Starbucks Corp will make discretionary matching contributions to 401(k) retirement plans for its 2009 plan year but employees will face higher health-care costs, Chief Executive Howard Schultz said in a memo to employees on Monday.

Starbucks, known for its generous health-care benefits, said those costs have risen sharply over the past several years on skyrocketing U.S. health care expenses.

In the memo, Schultz said the company now spends almost as much on health care for our partners as we do on the green coffee we buy.

Last week, Starbucks reported better-than-expected quarterly profits as it began reaping rewards from slashing costs and closing stores.

We are encouraged by the progress we're making in our business during a time of economic challenge and change in our business, Schultz said.

As a result, the company has decided to make the discretionary 401(k) match payments for 2009 and to fund merit increases for some workers.

The coffee chain warned employees late last year that it would not guarantee making those contributions for 2009, and that it was switching to a fully discretionary match program from a fixed employer match.

It's no secret, however, that health care costs in the U.S. continue to increase significantly, making it difficult for companies to sustain the health coverage they offer employees.

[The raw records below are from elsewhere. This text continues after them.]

DFT results

With PBE, we obtain for In3B2P3Sb2 (space group R3m, No. 160) (4 GPa) a volume of 21.2 Å³ per atom.

Calculations on AlSb (space group F-43m) (+1.5% biaxial strain in the (001) plane) with SevenNet-0 (machine-learned potential) yield a volume of 30.6 Å³ per atom. When unstrained AlSb (F-43m) is measured, the volume is 28.86 Å³/atom (diffraction).

Calculations on TiAs (space group Fm-3m) with r²SCAN yield a volume of 17.3 Å³ per atom.

With PBE, we obtain for SnGe2SiS5 (space group Cm, No. 8) a volume of 22.4 Å³ per atom.

Calculations on half-Heusler ScNiSb (space group F-43m, No. 216) with PBEsol yield a volume of 18.2 Å³ per atom.

With PET-OMat-S (machine-learned potential), we obtain for 21R-silicon carbide (under biaxial strain of +3.6% in the (0001) plane) a volume of 11.2 Å³ per atom. In the lab, unstrained SiC (P3m1) shows a volume of 10.35 Å³/atom (diffraction).

Calculations on AlGaNAs (space group Cm) with PET-OMat-S (machine-learned potential) yield a volume of 16.8 Å³ per atom.

Calculations on BaAl2HfO6 (space group R32, No. 155) (6 GPa) with MACE-MPA-0 (machine-learned potential) yield a volume of 10.9 Å³ per atom.

With PBEsol, we obtain for ordered W0.75Mo0.25C (space group Imm2, No. 44) (uniaxially strained by +0.75% along [100]) a volume of 10.3 Å³ per atom.

Calculations on orthorhombic ZnGeN2 (space group Pna21) (-1% biaxial strain in the (001) plane) with MACE-MPA-0 (machine-learned potential) yield a volume of 11.7 Å³ per atom. When unstrained ZnGeN2 (Pna21) is measured, the volume is 11.40 Å³/atom (diffraction).

With PET-OMat-S (machine-learned potential), we obtain for cobalt disilicide (space group I4/mmm, No. 139) a volume of 12.1 Å³ per atom. In experiments on CoSi2 (Fm-3m), the volume is 12.87 Å³/atom (diffraction).

Calculations on copper(II) selenide (space group P4_2/mmc, No. 131) with PET-OMAD-S (machine-learned potential) yield a volume of 20.1 Å³ per atom. Experimentally, CuSe (P63/mmc) has a volume of 19.31 Å³/atom (diffraction).

Calculations on Rb2SnPbI6 (space group P4/mmm) with PBEsol yield a volume of 47.4 Å³ per atom.

With MACE-MPA-0 (machine-learned potential), we obtain for SrZnHf2O6 (space group P4/mmm, No. 123) a volume of 13.9 Å³ per atom.

With PBE, we obtain for filled skutterudite LaOs4Sb12 (4 GPa) a volume of 23.7 Å³ per atom.

With PBEsol, we obtain for tin disulfide (space group Fd-3m, No. 227) (under biaxial strain of +1% in the (001) plane) a volume of 24.3 Å³ per atom.

With rigid-ion Morse (force field), we obtain for GeZr2O6 (space group C2) (remark: doubtful: it relaxed to a cell whose proportions differ from the given one's by over 8%) a volume of 17.5 Å³ per atom.

Calculations on YGe2SbTe5 (space group P3m1, No. 156) (uniaxially strained by +1.6% along [0001]) with rev-vdW-DF2 yield a volume of 30.5 Å³ per atom.

With PBE, we obtain for TiSiC2 (space group P63mc) a volume of 11.8 Å³ per atom.

Calculations on TaNbCN (space group P3m1, No. 156) (under biaxial strain of +1.2% in the (0001) plane) with PET-OMAD-S (machine-learned potential) yield a volume of 13.5 Å³ per atom.

Calculations on TaW2Mo (space group F-43m) with PBEsol yield a volume of 16.0 Å³ per atom.

Calculations on murashkoite (iron monophosphide) with MACE-MPA-0 (machine-learned potential) yield a volume of 10.6 Å³ per atom. As measured, it has a volume of 11.80 Å³/atom (diffraction).

With PBE, we obtain for WZ indium arsenide (under biaxial strain of -4.5% in the (0001) plane) a volume of 27.7 Å³ per atom. Measurements on unstrained InAs (F-43m) find a volume of 27.79 Å³/atom (diffraction).

With PET-OMat-S (machine-learned potential), we obtain for ordered PbS0.2Se0.8 (space group Immm, No. 71) (uniaxially strained by +2.4% along [001]) a volume of 29.7 Å³ per atom.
Calculated properties

crystal	symmetry	system	theory	remark	formation energy [eV per atom]
ordered Sc₀.₆Ga₀.₄N	I4/mmm	-	MACE-MPA-0 (machine-learned potential)	-	-1.16
SrCaSn₂O₆ (strontium calcium tin oxide)	Pmma	Pmma order with 33% unlike pairs	r2SCAN+D3(BJ)	doubtful: it includes the strain energy of another functional's geometry	-2.59
TaCoNi2Al2	Amm2	-	r2SCAN	doubtful: it includes the strain energy of another functional's geometry	-0.40
WMoSe₂Te₂	P6̄m2	-	LDA	doubtful: it includes the strain energy of another functional's geometry	-0.35
HfZrTiN₃ (hafnium zirconium titanium nitride)	C2/m	-	TPSS	doubtful: it includes the strain energy of another functional's geometry	-1.75
Zr₂Au₂In intermetallic	P4/mbm	-	MACE-MPA-0 (machine-learned potential)	-	-0.48
SrSnSb (strontium tin antimonide)	R3	-	PBEsol	-	-0.46
CaAl₂HfO₆ (calcium aluminum hafnium oxide)	R32	-	MACE-MPA-0 (machine-learned potential)	-	-3.21
Hf₃N₂S₃	P6̄2m	-	PBEsol	-	-0.80
PbCaZr₂O₆ (lead calcium zirconium oxide)	P4/mmm	-	PBE	-	-2.81
HfZrSi₂O₈	I4̄m2	-	PBE	-	-3.18
Zn₃Sn₅O₈ (zinc tin oxide)	P4mm	-	MACE-MPA-0+D3(BJ) (machine-learned potential)	-	-1.36
PbSn₃Ge₄ (lead tin germanide)	Amm2	-	LAK	-	0.08
Ga₅PAs₂Sb₂	R3m	-	PET-MAD-S 1.6 (machine-learned potential)	-	-0.33
KInTe₂ (potassium indium telluride)	I4/mcm	-	PET-MAD-S 1.6 (machine-learned potential)	-	-0.92
ordered Zn₀.₂₅Hg₀.₇₅Te	P4̄3m	-	PBEsol	-	-0.22
InSb2AlN4	P-4m2	-	LDA	-	0.09
ordered Hf₀.₅Zr₀.₅O₂	R3̄m	-	r2SCAN	-	-3.80
MgCd₂SSe₂	Imm2	-	PET-OMAD-S (machine-learned potential)	-	-0.82
TaW₂MoS₈ (tantalum tungsten molybdenum sulfide)	P3m1	-	TPSS	doubtful: it includes the strain energy of another functional's geometry	-0.85
ordered Hf₀.₂₅Ti₀.₇₅Se₂	Cm	-	PBEsol	-	-0.99
Rb2PbCdF6	P4/mmm	-	PBEsol	-	-2.41
MnFeCo3Ni3	P4mm	-	PET-OMat-S (machine-learned potential)	-	-0.03
VTeClBr	Imm2	-	rSCAN	doubtful: it includes the strain energy of another functional's geometry	-0.92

At the RPBE//r²SCAN+rVV10 level, the etch step *WO2Cl + *Cl → WO2Cl2(g) (the W is an adatom, and takes Cl from the terrace) on W(110) with 3.5 Cl per nm² on its terrace (1.13 nm² cell) (remark: not checked against measurements) shows an activation energy Ea of 0.38 eV, a reverse activation energy from the adsorbed products of 0.05 eV and a maximum energy climb along the path through desorption, from any state to a later one of 3.04 eV.

At the RPBE//r²SCAN+rVV10 level, the reaction Si2H6(g) + Cl* → SiH3* + SiH3Cl(g) (exchange with a surface group; the two bonds swap partners) at a surface Ge atom next to Si on Si(001) surface with a 2×1 surface unit cell and Cl termination (surface cell area 2.36 nm²) (remark: not checked against measurements) shows an activation energy from the adsorbed state of 2.93 eV, an apparent barrier referenced to separated reactants of 3.09 eV and a reverse activation energy from the adsorbed products of 2.37 eV.

At the RPBE//r²SCAN+rVV10 level, the reaction O-SiMe2(NMe2)* + H2O → O-SiMe(NMe2)(OH)* + CH4 (co-reactant's ligand exchange; following O-H* + SiMe2(NMe2)2 → O-SiMe2(NMe2)* + HNMe2; the grafted Si is bonded to one O of the surface) on low-cristobalite SiO2(101) with 4.9 single silanol groups per square nanometre (surface cell area 1.63 nm²) (remark: r2SCAN+rVV10 missed its lab check on barriers; a higher saddle may lie on the way) shows an activation energy from the adsorbed state of 2.40 eV, an apparent barrier referenced to separated reactants of 2.04 eV and a reverse activation energy from the adsorbed products of 3.17 eV.

According to optB88-vdW//r²SCAN+rVV10, the reaction O-H* + HfCp2Cl2 → O-Hf(C5H5)2Cl* + HCl (HfCp2Cl2 = dichlorobis(cyclopentadienyl)hafnium) on amorphous WO3 slab with a surface OH density of 4.1 per nm², modeling the native oxide on tungsten (1.46 nm² surface unit cell) (remark: r2SCAN+rVV10 missed its lab check on barriers; a lower path may exist; a structure isn't fully relaxed; one patch of a glass that a learned potential made) has an activation barrier from the adsorbed state of 0.66 eV and a transition-state energy referenced to the reactants at infinite separation of -0.50 eV.

At the r²SCAN+rVV10 level, the reaction Hf(NMe2)4 → Hf(NMe2)3* + NMe2* (dissociative adsorption) on pristine anatase TiO2(101) (surface cell area 1.16 nm²) (remark: this method missed its lab check on barriers; a higher saddle may lie on the way; a lower path may exist; crowded by its periodic images) shows an activation energy from the adsorbed state of 0.74 eV, an apparent barrier referenced to separated reactants of -2.91 eV, a backward reaction barrier of 0.06 eV and an overall reaction barrier, maximum energy rise from any state to a subsequent state of 0.74 eV.

At the RPBE//r²SCAN+rVV10 level, the reaction Ti(NMe2)4 → C8H23N4Ti* + H* (by C-H scission; Ti(NMe2)4 = tetrakis(dimethylamido)titanium) on bare cobalt(0001) (0.84 nm² surface unit cell) (remark: r2SCAN+rVV10 missed its lab check on barriers; crowded by its periodic images) shows an activation barrier from the adsorbed state of 0.66 eV and a transition-state energy referenced to the reactants at infinite separation of 2.10 eV.

According to HSE06-D3(BJ)//r²SCAN+rVV10 with a ωB97M-V cluster correction, the etch step (*Si)(*SiH)2SiF + HF(g) + HF(g) → (*SiH)2SiF2 + *SiH + HF(g) (HF breaking the Si-Si back bond, with a second HF as the proton's relay) on (110) surface of silicon with every outermost atom terminated by a single hydrogen atom (1.25 nm² supercell) (remark: r2SCAN+rVV10 missed its lab check on barriers) has an activation energy from the adsorbed state of 1.98 eV, a ΔE‡ measured from the separated reactants of 1.34 eV and a ΔE‡_rev (from an intermediate) of 2.60 eV.

According to HSE06-D3(BJ)//r²SCAN+rVV10, the reaction N-H* + Ru(C6H6)(chd) → N-Ru(chd)(C6H6·H)* (Ru(C6H6)(chd) = (benzene)(1,3-cyclohexadiene)ruthenium) on NH2/NH3-terminated AlN(0001), with NH2 on 3/4 and NH3 on 1/4 of the topmost Al atoms (1.00 nm² surface unit cell) (remark: r2SCAN+rVV10 missed its lab check on barriers; a higher saddle may lie on the way; a lower path may exist; the polar slab has an unscreened field) has an activation barrier from the adsorbed state of 3.57 eV and a transition-state energy referenced to the reactants at infinite separation of 2.90 eV.

According to HSE06-D3(BJ)//r²SCAN+rVV10, the reaction AsH3 → AsH2* + H* on p(2×2) asymmetric-dimer structure of clean Ge(100) (1.28 nm² surface unit cell) (remark: r2SCAN+rVV10 missed its lab check on barriers; a lower path may exist) has an activation barrier from the adsorbed state of 0.50 eV and a transition-state energy referenced to the reactants at infinite separation of -0.47 eV.

According to rev-vdW-DF2//r²SCAN+rVV10, the ligand transfer F* + SnCl4 → Cl* + SnFCl3, which hands Cl to a top Zn atom (originally bonded to 4 F and 1 O) on fluorinated (10-10) facet of wurtzite-phase ZnO carrying 11.9 F per square nanometre (surface unit cell of 1.34 nm²) (remark: r2SCAN+rVV10 missed its lab check on barriers; a higher saddle may lie on the way; much of the barrier may be the way back from a partly reacted state; the surface is metastable, as it has a lower form) has an activation energy from the adsorbed state of 0.61 eV, an energy of the TS referenced to the separated reactants of -0.07 eV, a reverse activation energy from the adsorbed products of 0.82 eV and a maximum energy climb along the path through desorption, from any state to a later one of 0.68 eV.

At the rev-vdW-DF2 on r²SCAN+rVV10 geometries level, the reaction Si-O + H2O → Si-OH + H-O of one molecule with one Si-O bond in Na2Si2O5 in non-crystalline form (one representative 1.56 Å bond forming angles of 112°, 113° and 144° at O, with 4 O ligands on the attacked Si and 1 Si and 3 Na on the leaving O) (remark: barely checked against measurements; a learned potential made the glass; other bonds change too; probably about 0.2 eV too low, to judge by coupled cluster on molecules; the search is unsure in glasses with a metal; includes the molecule's move from another atom, where it may react more easily; the attacked bond doesn't fully break) shows an ETS − E(lowest state of the molecule beside the bond) of 1.45 eV.

According to HSE06-D3(BJ)//r²SCAN+rVV10, the reaction O-H* + GaMe3 → O-GaMe2* + CH4 (first ligand exchange) on hydroxylated α-Al2O3(0001), with 15.3 bridging OH per nm² (1.37 nm² cell) (remark: r2SCAN+rVV10 missed its lab check on barriers) has an activation energy from the adsorbed state of 1.18 eV, an apparent barrier referenced to separated reactants of -0.06 eV, a reverse activation energy from the adsorbed products of 1.33 eV and an overall barrier height, largest energy difference between any state and a later, higher one, counting desorption of 1.18 eV.

At the optB88-vdW//r²SCAN+rVV10 level, the reaction Zr(NMe2)4 → ZrC8H24N4* (in which the surface's N-Si bond parts; Zr(NMe2)4 = tetrakis(dimethylamido)zirconium) on amorphous Si3N4 with 4.3 NH2 and 4.3 NH per 100 Å² of surface (1.16 nm² surface unit cell) (remark: r2SCAN+rVV10 missed its lab check on barriers; its edge-sharing tetrahedra may be unusually reactive; one patch of a glass that a learned potential made; the slab has a lower form) shows an activation barrier from the adsorbed state of 1.27 eV and a transition-state energy referenced to the reactants at infinite separation of -0.05 eV.

According to rev-vdW-DF2//r²SCAN+rVV10, the reaction [C5H4N]* + Mo(NtBu)2(NMe2)2 → NMe2* + [C5H4N]Mo(NtBu)2(NMe2)* (Mo(NtBu)2(NMe2)2 = bis(tert-butylimido)bis(dimethylamido)molybdenum) at a full inhibitor layer of pyridine (bound by pyridine → C5H4N* + ½ H2; 4.6 per nm²), less one molecule per cell, on bare molybdenum(110) (1.54 nm² surface unit cell) (remark: not checked against measurements; from a constrained structure, not a true saddle; its electronic state is in doubt) has an activation barrier from the adsorbed state of 2.09 eV.

At the rev-vdW-DF2//r²SCAN+rVV10 level, the reaction O-H* + MoO2Cl2 → O-MoO2Cl* + HCl (first ligand exchange) on hydroxylated HfO2 (monoclinic) (001), 7.6 bridging OH/nm^2 (surface cell area 1.06 nm²) (remark: r2SCAN+rVV10 missed its lab check on barriers; a lower path may exist) shows an activation energy from the adsorbed state of 1.64 eV, an apparent barrier referenced to separated reactants of -0.02 eV and a reverse activation energy from the adsorbed products of 1.50 eV.

At the rev-vdW-DF2//r²SCAN+rVV10 level, the reaction H* + H* → H2(g) (recombinative desorption) at neighbouring atoms of two dimers in one row (Si-H and Si-H) on otherwise clean Si(001)-2×1, with one Sn atom just under the site (2.36 nm² cell) (remark: r2SCAN+rVV10 missed its lab check on barriers) shows a reaction barrier of 1.60 eV and a reverse activation energy from the adsorbed products of 0.30 eV.

At the r²SCAN+rVV10 level, the reaction AlCH3(g) + H* → AlH(CH3)* (insertion in a surface bond) at a surface Si atom at a step's edge on H-covered 4H-SiC(000-1) with bilayer steps (2.62 nm² cell) (remark: not checked against measurements) shows an activation energy from the adsorbed state of 1.15 eV, an apparent barrier referenced to separated reactants of 0.66 eV and a backward reaction barrier of 1.95 eV.

At the rev-vdW-DF2 on r²SCAN+rVV10 geometries level, the reaction Si-O + NH3 → Si-NH2 + H-O of one molecule with one Si-O bond in Si4O5N2 in non-crystalline form (for the bond that gave the lowest TS in the search) (remark: barely checked against measurements; a learned potential made the glass; probably about 0.2 eV too low, to judge by coupled cluster on molecules) shows an ETS − E(lowest state of the molecule beside the bond) of 0.54 eV.

At the r²SCAN on r²SCAN+rVV10 geometries level, the reaction Si-C + NH3 → Si-NH2 + H-C of one molecule with one Si-C bond in H-containing amorphous SiBCN (8 at.% H, simulated as Si28B24N54C8H10) (arithmetic mean across 3 typical bonds) (remark: barely checked against measurements; the glass is a bond-switching model; this glass's gap and easiest reactions may be those of defects; probably about 0.2 eV too low, to judge by coupled cluster on molecules; many such bonds gave no path; at some sites the attacked bond doesn't fully break; the search may have missed a lower form; at some sites a higher saddle may lie on the way; at some sites the H passes by way of another atom; at some sites it includes the molecule's move from another atom, where it may react more easily) shows an ETS − E(lowest state of the molecule beside the bond) of 2.80 eV.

Starbucks is not immune to these increases, Schultz said.

Next year the company's most economical, basic health plan will be available for $20 a paycheck, up from $12.50 per paycheck currently, a spokeswoman said.

Given the rising costs, employees will generally see higher increases to their health care contributions than in recent years, Schultz said.

Starbucks said there will be no changes made to health care coverage eligibility requirements, which are more generous than those of other major retailers.

Starbucks shares edged down 3 cent to $17.19 late Monday afternoon on Nasdaq.